THE PROBLEM → Print nothing except the lines of the listing below from the line with "Answer: N(E) within ~0.4 eV of EF 0.719" to the line with "A: The N(E) within ~0.4 eV of EF is 0.372", each exactly as written, both ends included.
=== EXERCISE DATA ===
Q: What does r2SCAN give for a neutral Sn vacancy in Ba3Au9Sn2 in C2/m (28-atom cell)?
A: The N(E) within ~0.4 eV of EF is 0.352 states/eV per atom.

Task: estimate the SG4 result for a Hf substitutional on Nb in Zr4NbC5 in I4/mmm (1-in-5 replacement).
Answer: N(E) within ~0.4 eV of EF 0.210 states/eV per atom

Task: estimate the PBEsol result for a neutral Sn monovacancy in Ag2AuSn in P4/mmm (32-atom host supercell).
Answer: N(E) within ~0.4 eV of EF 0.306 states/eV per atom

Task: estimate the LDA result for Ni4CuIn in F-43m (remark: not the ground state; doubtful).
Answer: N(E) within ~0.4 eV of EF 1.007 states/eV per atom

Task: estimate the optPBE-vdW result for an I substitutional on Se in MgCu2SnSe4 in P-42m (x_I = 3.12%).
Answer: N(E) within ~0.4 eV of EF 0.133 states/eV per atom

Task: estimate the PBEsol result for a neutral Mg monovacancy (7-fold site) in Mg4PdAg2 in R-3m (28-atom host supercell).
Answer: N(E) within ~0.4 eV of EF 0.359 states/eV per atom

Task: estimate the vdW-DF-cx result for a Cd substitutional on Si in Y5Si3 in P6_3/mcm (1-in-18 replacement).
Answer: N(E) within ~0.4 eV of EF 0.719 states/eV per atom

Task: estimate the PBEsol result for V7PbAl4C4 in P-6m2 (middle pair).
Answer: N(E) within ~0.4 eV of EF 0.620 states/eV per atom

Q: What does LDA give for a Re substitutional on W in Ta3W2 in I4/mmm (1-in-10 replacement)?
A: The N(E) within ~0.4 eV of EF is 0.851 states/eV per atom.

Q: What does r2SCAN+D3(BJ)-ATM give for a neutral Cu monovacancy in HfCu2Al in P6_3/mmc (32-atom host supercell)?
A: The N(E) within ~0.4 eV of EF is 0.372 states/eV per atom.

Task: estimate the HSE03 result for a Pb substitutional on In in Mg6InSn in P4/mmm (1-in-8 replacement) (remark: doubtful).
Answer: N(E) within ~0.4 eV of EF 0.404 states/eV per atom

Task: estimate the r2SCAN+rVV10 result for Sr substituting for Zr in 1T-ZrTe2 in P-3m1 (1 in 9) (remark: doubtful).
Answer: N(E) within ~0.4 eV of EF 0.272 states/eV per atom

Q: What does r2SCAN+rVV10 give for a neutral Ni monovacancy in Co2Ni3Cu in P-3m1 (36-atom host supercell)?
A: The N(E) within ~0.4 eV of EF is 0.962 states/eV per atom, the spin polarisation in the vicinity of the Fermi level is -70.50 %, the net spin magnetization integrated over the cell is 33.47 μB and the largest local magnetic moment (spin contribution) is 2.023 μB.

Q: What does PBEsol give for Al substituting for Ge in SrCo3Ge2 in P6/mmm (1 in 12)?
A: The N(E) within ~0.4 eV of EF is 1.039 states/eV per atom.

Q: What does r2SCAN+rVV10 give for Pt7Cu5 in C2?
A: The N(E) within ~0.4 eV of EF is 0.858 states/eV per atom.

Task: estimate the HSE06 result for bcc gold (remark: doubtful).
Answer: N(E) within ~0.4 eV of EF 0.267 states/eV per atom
===
=== EXERCISE DATA ===
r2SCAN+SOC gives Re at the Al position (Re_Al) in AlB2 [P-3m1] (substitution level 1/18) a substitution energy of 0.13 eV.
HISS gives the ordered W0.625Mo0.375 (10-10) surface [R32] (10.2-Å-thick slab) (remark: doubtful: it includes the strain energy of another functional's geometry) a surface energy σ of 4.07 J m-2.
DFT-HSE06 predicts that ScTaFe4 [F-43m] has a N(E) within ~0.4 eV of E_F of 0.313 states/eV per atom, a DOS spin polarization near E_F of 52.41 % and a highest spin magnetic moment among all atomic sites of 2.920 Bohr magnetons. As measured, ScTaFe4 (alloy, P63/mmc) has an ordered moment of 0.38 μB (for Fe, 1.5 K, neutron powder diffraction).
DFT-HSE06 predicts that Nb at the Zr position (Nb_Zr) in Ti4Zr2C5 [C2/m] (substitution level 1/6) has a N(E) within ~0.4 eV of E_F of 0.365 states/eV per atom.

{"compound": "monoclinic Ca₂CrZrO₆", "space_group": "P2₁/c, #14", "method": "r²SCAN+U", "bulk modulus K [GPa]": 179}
===
ANSWER TO THE PROBLEM →
Answer: N(E) within ~0.4 eV of EF 0.719 states/eV per atom

Task: estimate the PBEsol result for V7PbAl4C4 in P-6m2 (middle pair).
Answer: N(E) within ~0.4 eV of EF 0.620 states/eV per atom

Q: What does LDA give for a Re substitutional on W in Ta3W2 in I4/mmm (1-in-10 replacement)?
A: The N(E) within ~0.4 eV of EF is 0.851 states/eV per atom.

Q: What does r2SCAN+D3(BJ)-ATM give for a neutral Cu monovacancy in HfCu2Al in P6_3/mmc (32-atom host supercell)?
A: The N(E) within ~0.4 eV of EF is 0.372 states/eV per atom.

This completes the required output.